Announced amid the first day of the fourth Open Compute Summit in Santa Clara, Calif. on Wednesday, the motivation behind these initiatives is to promote open hardware (specifically data centers and servers) in the same way that open software is promoted.

As big data continues to be a hot topic that doesn't stop growing and still can't be entirely defined, the need for new and fresh hardware designs is imperative.

Here are a few examples of what has already been revealed in less than 90 minutes this morning.

Fresh off its Graph Search announcement on Tuesday, Facebook (also the original official member of the OCP) has contributed to what can be lightly referred to as the "group hug" board.
In more technical terms, engineers from the world's largest social network are contributing a new common slot architecture specification for motherboards, which should turn around and produce vendor-neutral boards that can accommodate up to 10 System-on-Chip circuits.
Those SOCs will be supported by Intel, AMD, Calxeda, and Applied Micro -- the last of which has already built a mechanical demo of the new design.
Intel is also contributing designs from its forthcoming silicon photonics technology, which are intended to enable 100Gbps interconnects -- or enough to last for "multiple processor generations." More pointedly, the photonics technology is supposed to have "such low latency" that the same components previously needed to be bound to the same motherboard can be spread out within a rack.

The OCP has also grown considerably from its founding days a little under two years ago when only Facebook was onboard.
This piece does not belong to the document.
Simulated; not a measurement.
{"formula": "Ba3Ga10GeO20", "space_group": "C2/m", "property": "orbital make-up of the electronic states", "method": {"name": "r²SCAN, with Löwdin's projections of the states", "program": "our DFT code", "known_error": "In our tests on 61 crystals, our DFT code and VASP agreed within 0.05 eV on a centre and 1 point on a share nine times in ten, but another choice of orbitals often changes a share by 10 to 60% of itself, and typically moves a centre by 0.1 eV, or by 0.3 for an early metal's d and 0.7 for a metal's p."}, "notes": ["Our DFT code projects the states on free atoms' orbitals, made orthogonal by Löwdin's method, and our own script averages over energy, so counts and shares are approximate.", "A shell's centre is the mean energy of the middle 80% of its filled states, over all its element's atoms, and its marks are the means around their 10% and 90% points. Its count includes its share of the bonds, so a formally empty shell has one too.", "What a shell has below the lowest energy that is counted, as in the 2s bands of N, O and F, is left out, so its count can be short.", "Energies are from the valence-band top, and states are counted down to −12 eV, or −17 for Ba 5p, Ga 4s and Ge 4s. A shell may have gaps between its marks, so its centre is a mean and needn't be a level. Weight in a distant band can pull a mark far out, and the centre too.", "The shares of the highest filled and the lowest empty state are means over any states that are degenerate with them. Those within 0.3 eV can differ, since a flatter band nearby can outweigh that state.", "The empty d shell of Ba is projected on for the shares, and not for the counts.", "The d shell of Ba is wide enough to take in part of the neighbours' states, so its weight in the filled states can be too high.", "These states are calculated without spin–orbit coupling, which would split Ba 5p.", "The remaining notes are on the crystal's structure and ground state.", "The gap in r²SCAN is typically 20 to 30% too narrow, by our tests."], "caution": "Some of these results are doubtful; see the notes after them.", "structure": {"cell": {"a": 15.949, "b": 11.693, "c": 5.088, "beta": 107.54}, "sites": [["Ba", "2a", 0, 0, 0], ["Ba", "4i", 0.281, 0, 0.2581], ["Ga", "4h", 0, 0.367, 0.5], ["Ga", "8j", 0.1371, 0.289, 0.1662], ["Ga", "8j", 0.1458, 0.1382, 0.6607], ["Ge", "2b", 0, 0.5, 0], ["O", "4i", 0.098, 0, 0.5259], ["O", "4i", 0.4375, 0, 0.625], ["O", "8j", 0.0696, 0.3851, 0.8954], ["O", "8j", 0.0843, 0.2567, 0.4394], ["O", "8j", 0.1408, 0.1473, 0.0165], ["O", "8j", 0.2388, 0.3653, 0.3264]], "relaxed_in": "r²SCAN", "starting_structure": "a guess, made by putting other elements into another crystal's structure, and relaxing or resizing it with learned potentials"}, "values": {"filled_shells": {"Ba 5p": {"electrons_per_atom": 5.9, "centre_eV": -10.11, "lower_mark_eV": -10.2, "upper_mark_eV": -9.2}, "Ga 4s": {"electrons_per_atom": 0.5, "centre_eV": -5.37, "lower_mark_eV": -7.1, "upper_mark_eV": -3.3}, "Ga 4p": {"electrons_per_atom": 0.8, "centre_eV": -3.1, "lower_mark_eV": -5.6, "upper_mark_eV": -1.4}, "Ge 4s": {"electrons_per_atom": 0.6, "centre_eV": -7.04, "lower_mark_eV": -7.8, "upper_mark_eV": -5.3}, "Ge 4p": {"electrons_per_atom": 0.9, "centre_eV": -3.96, "lower_mark_eV": -5.3, "upper_mark_eV": -2.1}, "O 2p": {"electrons_per_atom": 5.0, "centre_eV": -1.96, "lower_mark_eV": -5.1, "upper_mark_eV": -0.4}}, "shares_within_0.3_eV_of_the_valence_band_top_percent": {"O 2p": 96, "Ga 4p": 1, "Ba 5d": 1, "the rest": 3}, "shares_within_0.3_eV_of_the_conduction_band_bottom_percent": {"Ga 4s": 30, "O 2p": 9, "Ga 4p": 2, "Ge 4s": 2, "Ba 5d": 1, "the rest": 56}, "shares_of_the_highest_filled_state_percent": {"O 2p": 97, "the rest": 2}, "shares_of_the_lowest_empty_state_percent": {"Ga 4s": 30, "O 2p": 6, "Ge 4s": 2, "Ga 4p": 1, "Ba 5d": 1, "the rest": 60}}, "ground_state": {"method": "r²SCAN", "program": "our DFT code", "energy_above_hull_meV_per_atom": 0, "magnetic_order": "none"}, "notes_on_the_results": {"notes": ["The highest energy at which Ba 5p holds most of the states is −9.88 eV, and the next band begins 2.60 eV above that.", "The rest of the states lies in shells that aren't named, such as most elements' outer s, or in no orbital, as between the atoms. At the conduction-band bottom it is so large that the named shells are a poor description. Most metals' empty p shells aren't projected on, so their neighbours' counts and shares take in part of that weight."]}, "run_times": {"this_property": ["Our DFT code, r²SCAN single point with density of states, 2 runs (34 atoms, 45 k-points, 432-point k-mesh for the density of states): 1.7 min each on 16 vCPUs (AMD EPYC).", "Of these, the runs added for the analysis of the shells (methods run: r²SCAN) used 27 vCPU-minutes.", "Of these, the runs added for the analysis of the band edges (methods run: r²SCAN) used 28 vCPU-minutes.", "A calculation may also rest on runs that weren't added for it."]}}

Some of the new members for the non-profit community now includes more enterprise-familiar heavyweights such as EMC, Sandisk, and Fusion-io, among many others.

Frank Frankovsky, one of the leaders of the Open Compute Project, added in a blog post that "these announcements will enable data center operators to build systems that better fit the workloads they need to run" as well as "unlock even more efficiencies in data center construction and operations."